Date: 05/06/2019 Written by: Daisy 2 minutes to read.
Opinion

LGBT is on the curriculum from 2020. However, previous attempts at introducing LGBT education into schools has faced protests, with debates on whether it’s appropriate at such a young age. Is it here to stay this time? 

LGBT education has been in the news recently following protests from adults who believe it should not be taught to children in primary school. Unfortunately, this debate led one Birmingham school to halt this important education until the issues are resolved.

Fortunately, MPs have recently voted to make relationships and sex education (RSE), including LGBT education compulsory from September 2020, which means that children across Britain will be receiving LGBT education. It’s about damn time.

What will children be taught?

The RSE being made compulsory will see primary school children being taught about different families, including those with LGBT parents, and secondary school children being taught about sexual orientation and gender identity. Modern day Britain is becoming increasingly diverse, which is a thing to celebrate, and so RSE is important in teaching children that not everybody has to follow the same ‘conventional’ pattern with regards to sex and relationships, and to teach them to understand and accept such differences in society. It's important to tell Ronan that Poppy in his class has two mummy's or two daddy's and importantly, that it is normal. 

Why should children learn about LGBT?

Children need to learn about LGBT issues and relationships to encourage greater inclusion, acceptance and understanding of differences and diversity in society. We like to call this peace. The teaching of peace. Homophobia and discrimination have no place in society today, yet nearly half of LGBT students say they are being bullied. LGBT Education is primary school is not about how two women or two men have sex, so let's get that out of the way.  

Education around LGBT issues aims to challenge homophobic bullying and discrimination and is a key asset in encouraging future generations to be more welcoming to people regardless of their identity or sexual orientation.

"Nearly half of LGBT students admit to being bullied".
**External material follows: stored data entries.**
Relaxed point defects in As8S9 (P2/c)

Each is one defect in a periodic cell, named by the atoms that it adds and removes. Nearby atoms may have rearranged, and its site needn't be the most stable one. Unless it was free, the lattice is the bulk crystal's, which may come from another functional.

One interstitial S atom (As32S37, charge -2), loosely relaxed in r2SCAN+rVV10:
69
Lattice="7.829 0 8.9054 1.9837 9.7436 -8.9626 -1.9837 9.7436 8.9626" pbc="T T T"
S 1.624 10.556 -6.632
As 1.473 11.968 -4.88
S 2.565 6.596 -3.327
As 4.389 10.144 -2.783
S 0.518 8.998 -2.321
S 0.496 4.307 -2.198
As 6.748 10.059 -1.819
As 1.998 5.738 -1.332
S 3.269 11.405 -1.337
As 1.929 15.371 -1.236
As 0.288 17.28 -0.555
As 0.376 7.625 -0.548
S 3.885 8.134 -0.191
As 4.721 12.74 -0.049
S 6.36 11.158 0.075
As 5.323 6.555 0.484
S 1.414 12.672 1.021
S 1.577 3.226 1.248
S 6.729 7.931 1.556
As 3.257 9.445 1.596
S -0.395 15.231 2.029
S 4.257 12.156 2.063
S 4.39 5.396 2.19
S 4.498 15.333 2.209
As 5.509 9.366 2.826
S 2.033 7.989 2.899
As 1.026 13.75 2.945
S 2.102 17.906 2.97
As 1.006 4.127 3.215
S 7.337 12.798 3.343
As 3.395 6.519 3.902
As -0.683 12.075 3.94
As 3.553 16.462 3.911
S 2.828 1.683 4.373
S 2.627 11.239 4.359
S 5.081 17.989 4.544
S 4.904 8.058 4.615
As 4.422 3.278 4.916
As 8.477 7.531 4.884
As 4.178 12.808 4.913
As 6.874 15.363 5.679
S 5.876 1.704 5.797
As 6.834 5.706 5.75
S 0.613 6.479 5.77
S 5.582 11.342 5.936
As 2.115 10 6.15
S 3.7 4.374 6.602
S -1.467 8.896 6.635
S 3.236 13.993 6.624
S 8.291 13.96 6.71
As 4.396 10.001 7.288
S 0.938 11.411 7.448
S 6.232 16.34 7.589
S 6.295 6.664 7.716
As 2.345 12.897 8.379
S 1.77 8.221 8.85
S 3.897 11.383 9.019
As 7.24 11.893 9.344
As 3.379 6.75 9.449
As 7.525 2.205 9.472
As 5.81 13.883 10.142
As 5.848 3.986 10.323
S 4.747 8.249 10.422
As 1.273 9.564 10.613
S 7.282 5.484 11.199
S 7.139 10.576 11.177
As 3.545 9.605 11.763
S 5.267 13.098 12.154
As 6.583 7.436 13.852

One interstitial S atom (As32S37), loosely relaxed in r2SCAN+rVV10:
69
Lattice="7.829 0 8.9054 1.9837 9.7436 -8.9626 -1.9837 9.7436 8.9626" pbc="T T T"
S 1.926 10.339 -5.814
As 1.296 12.241 -4.674
S 2.598 6.669 -3.305
As 4.298 10.071 -2.924
S 0.634 4.273 -2.289
S 3.044 11.447 -1.667
As 6.501 10.114 -1.626
As 2.035 5.747 -1.342
As 1.896 15.437 -1.194
As 4.368 12.964 -0.662
As 0.342 7.57 -0.557
As 0.33 17.389 -0.475
S 3.787 8.22 -0.144
S 5.913 11.479 0.074
As 5.185 6.555 0.497
S 1.483 2.932 1.287
S 1.591 12.85 1.255
S 8.716 10.356 1.363
S 6.653 7.892 1.535
As 3.326 9.533 1.637
S 4.173 5.413 2.156
S -0.44 5.554 2.204
S -0.451 15.248 2.176
S 4.596 15.166 2.292
As 5.578 9.36 2.841
S 2.037 8.179 2.894
S 2.201 17.742 2.934
S 7.286 12.85 3.142
As 0.97 4.097 3.161
As 0.982 13.836 3.174
As 3.336 6.619 3.876
As -0.689 12.01 3.999
As 3.624 16.335 3.956
S 2.891 1.652 4.302
S 2.809 11.309 4.335
S 4.941 8.059 4.574
S 5.093 17.937 4.595
As 8.483 7.507 4.849
As 4.405 3.181 4.989
As 4.334 12.836 5.003
As 6.919 5.623 5.7
S 0.54 6.465 5.752
As 6.8 15.465 5.819
S 5.764 1.714 6.028
S 5.738 11.365 5.98
As 2.308 9.972 6.085
S 3.376 4.36 6.62
S 8.258 8.941 6.57
S -1.431 8.965 6.679
S 3.374 13.999 6.684
S 8.19 14.038 6.854
As 4.555 9.979 7.298
S 1.097 11.332 7.4
S 6.316 6.518 7.67
S 6.223 16.51 7.72
As 2.467 12.814 8.384
S 1.914 8.088 8.84
S 4.031 11.318 9.041
As 7.44 2.453 9.097
As 7.521 11.92 9.424
As 3.473 6.594 9.513
As 5.89 4.171 10.192
As 5.902 13.83 10.152
S 4.831 8.098 10.492
As 1.368 9.411 10.585
S 7.319 10.56 11.199
As 3.625 9.489 11.78
S 5.265 12.965 12.12
As 6.521 7.482 13.898

One interstitial S atom (As32S37, charge +2), loosely relaxed in r2SCAN+rVV10:
69
Lattice="7.829 0 8.9054 1.9837 9.7436 -8.9626 -1.9837 9.7436 8.9626" pbc="T T T"
S 1.671 10.663 -6.842
As 1.489 12.04 -5.072
S 2.652 6.929 -3.38
As 4.278 10.077 -2.961
S 0.702 4.345 -2.752
S 0.694 13.973 -2.095
As 6.492 9.965 -1.684
S 3.065 11.338 -1.557
As 2.15 5.785 -1.539
As 2.108 15.546 -1.329
As 0.332 7.319 -0.545
As 4.406 12.761 -0.463
As 0.404 17.348 -0.533
S 3.927 8.032 -0.152
S 5.97 11.23 0.12
As 5.443 6.518 0.557
S 1.514 3.418 0.98
S 6.83 7.971 1.582
As 3.405 9.385 1.592
S 1.542 13.006 1.592
S 1.086 14.976 1.731
S 4.457 15.31 1.978
S 4.478 5.364 2.246
S -0.411 10.454 2.26
As 5.626 9.368 2.848
S 2.118 18.004 2.793
S 2.154 8.044 2.892
S -0.605 14.854 2.897
As 0.959 4.264 2.99
S 7.318 12.847 3.215
As 3.422 16.376 3.676
As 3.464 6.514 3.907
S 2.997 11.376 4.196
S 2.872 1.745 4.336
S 4.978 17.765 4.543
S 5.024 8.045 4.634
As 0.283 13.353 4.649
As 8.577 7.986 4.938
As 4.504 12.934 4.889
As 4.36 3.223 5.171
As 6.926 6.022 5.272
S 0.584 6.639 5.618
As 2.387 10.092 5.934
As 6.927 15.255 5.886
S 5.828 11.474 6.005
S 5.73 1.684 6.091
S 3.471 14.158 6.503
S 3.346 4.286 6.864
S 8.246 9.004 6.891
S 1.089 11.579 7.074
As 4.556 10.142 7.28
S 6.389 6.265 7.417
S 6.363 16.24 7.824
As 2.438 13.058 8.172
S 1.902 8.387 8.755
S 3.903 11.527 8.958
As 7.478 2.326 9.287
As 3.435 6.821 9.32
As 7.555 11.994 9.525
As 5.755 4.063 10.2
S 4.819 8.195 10.427
As 5.784 13.63 10.368
As 1.428 9.659 10.571
S 7.165 5.577 11.084
As 3.628 9.433 11.868
S 4.934 12.576 12.109
As 6.606 11.375 13.038
As 6.413 7.421 13.855
S 6.232 8.917 15.53

One interstitial S atom (As32S37, charge -1, atomic moments summing to 0.7 μB), relaxed in r2SCAN+rVV10:
69
Lattice="7.829 0 8.9054 1.9837 9.7436 -8.9626 -1.9837 9.7436 8.9626" pbc="T T T"
S 1.68 10.569 -6.639
As 1.467 11.983 -4.896
S 2.548 6.523 -3.343
As 4.423 10.028 -2.84
S 0.556 8.961 -2.311
As 6.776 9.944 -1.856
S 3.264 11.247 -1.369
As 1.973 5.687 -1.338
As 1.904 15.4 -1.214
As 0.395 7.6 -0.53
As 0.248 17.301 -0.536
As 4.757 12.527 -0.189
S 3.856 8.057 -0.132
S 6.393 11.007 0.059
As 5.31 6.487 0.563
S 1.379 12.641 0.986
S 1.604 3.279 1.27
S 6.709 7.898 1.607
As 3.237 9.38 1.615
S 4.275 12.311 1.92
S -0.39 15.237 2.007
S 4.494 15.39 2.227
S 4.381 5.342 2.278
As 5.506 9.373 2.827
S 2.053 7.958 2.938
As 1.019 13.738 2.913
S 2.109 17.967 2.961
As 0.982 4.177 3.223
S 7.325 12.77 3.311
As -0.718 12.097 3.937
As 3.556 16.529 3.913
As 3.438 6.516 3.972
S 2.685 11.299 4.309
S 2.859 1.694 4.404
S 5.113 18.045 4.511
S 4.934 8.092 4.621
As 8.484 7.505 4.884
As 4.242 12.843 4.925
As 4.396 3.244 5.067
As 6.887 15.389 5.666
As 6.821 5.71 5.775
S 0.605 6.534 5.803
S 5.882 1.727 5.869
S 5.617 11.361 5.942
As 2.143 10.04 6.087
S 3.296 14.044 6.599
S 8.277 4.275 6.718
S 8.296 13.98 6.7
S 3.585 4.312 6.804
As 4.402 10.025 7.273
S 0.96 11.46 7.366
S 6.211 16.344 7.578
S 6.297 6.675 7.737
As 2.361 12.932 8.326
S 1.757 8.251 8.826
S 3.885 11.406 8.995
As 7.192 11.885 9.35
As 7.581 2.226 9.474
As 3.365 6.788 9.454
As 5.794 13.908 10.14
As 5.842 3.973 10.301
S 4.75 8.289 10.384
As 1.264 9.609 10.566
S 7.238 5.489 11.192
S 7.075 10.582 11.192
As 3.544 9.648 11.713
S 5.242 13.144 12.164
As 6.583 7.486 13.863
S 6.335 8.927 15.565

One interstitial S atom (As32S37, charge +1, atomic moments summing to 0.6 μB), loosely relaxed in r2SCAN+rVV10:
69
Lattice="7.829 0 8.9054 1.9837 9.7436 -8.9626 -1.9837 9.7436 8.9626" pbc="T T T"
S 1.911 10.357 -5.751
As 1.317 12.349 -4.652
S 2.591 6.583 -3.287
As 4.31 10.055 -2.925
S 0.583 4.246 -2.21
As 6.517 10.062 -1.639
S 3.062 11.415 -1.646
As 2.012 5.737 -1.301
As 1.897 15.405 -1.244
As 0.345 7.597 -0.562
As 4.392 12.925 -0.633
As 0.32 17.343 -0.501
S 3.782 8.179 -0.143
S 5.931 11.419 0.073
As 5.21 6.543 0.5
S 1.579 12.84 1.211
S 1.501 2.978 1.302
S 8.842 10.342 1.394
S 6.649 7.935 1.527
As 3.304 9.493 1.638
S -0.444 15.251 2.148
S 4.234 5.416 2.196
S -0.454 5.577 2.19
S 4.57 15.172 2.267
As 5.561 9.393 2.836
S 2.042 8.147 2.924
S 2.177 17.742 2.915
S 7.305 12.875 3.143
As 1 13.839 3.134
As 0.997 4.177 3.163
As 3.394 6.634 3.909
As 3.603 16.333 3.944
As -0.66 12.026 4.008
S 2.898 1.649 4.303
S 2.794 11.305 4.332
S 4.981 8.091 4.586
S 5.07 17.934 4.582
As 8.497 7.462 4.858
As 4.418 3.171 5.017
As 4.32 12.832 4.991
As 6.892 5.609 5.737
S 0.529 6.467 5.713
As 6.791 15.477 5.767
S 5.776 1.678 6.03
S 5.737 11.373 5.966
As 2.295 9.966 6.083
S 8.281 8.931 6.544
S 3.389 4.342 6.657
S -1.433 8.951 6.681
S 3.383 14 6.681
S 8.177 14.019 6.789
As 4.549 9.989 7.284
S 1.105 11.343 7.403
S 6.3 6.56 7.682
S 6.214 16.462 7.69
As 2.482 12.821 8.386
S 1.873 8.095 8.82
S 4.034 11.318 9.038
As 7.445 2.532 9.144
As 7.495 11.904 9.423
As 3.436 6.614 9.495
As 5.841 4.227 10.187
As 5.891 13.825 10.165
S 4.802 8.11 10.471
As 1.335 9.42 10.564
S 7.316 10.565 11.215
As 3.59 9.491 11.762
S 5.284 12.984 12.153
As 6.508 7.505 13.873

In addition to having a greater understanding and acceptance of others, children need to have a greater understanding and acceptance of themselves. Sexual orientation and gender identity issues are happening at a young age, with an increasing number of children aged 10 and under being referred to NHS support services for transgender feelings. By providing them with education on LGBT issues and relationships from an early age, they are given the knowledge they need to begin to understand who they are.

The protests which halted an LGBT programme in a Birmingham school argued that these teachings went against their beliefs and were not age-appropriate. It really is important to listen and understand everybody's views, and talk this out. By explaining that teaching LGBT is about teaching acceptance and inclusion, we should be able to get everyone on side. Beleifs are important but should we really have to choose between beliefs and identity? The two are, after all, often intertwined. Sexual orientation and gender identity are ever present and don’t conform to people’s beliefs, which can sometimes leave people conflicted and struggling to accept who they are. Children need to receive LGBT education so that those facing difficulties with their identity are supported by those around them and are shown that there’s nothing wrong about being yourself.

"Should we really have to choose between beliefs and identity?"

Education is about giving children and young people the tools they need to thrive in later life and depriving them of any social teachings is not appropriate for modern day Britain. Sex, race, religion, gender and disability – they are all undergoing changes in acceptance and inclusion. It would be a shame to limit this progress by limiting our teachings.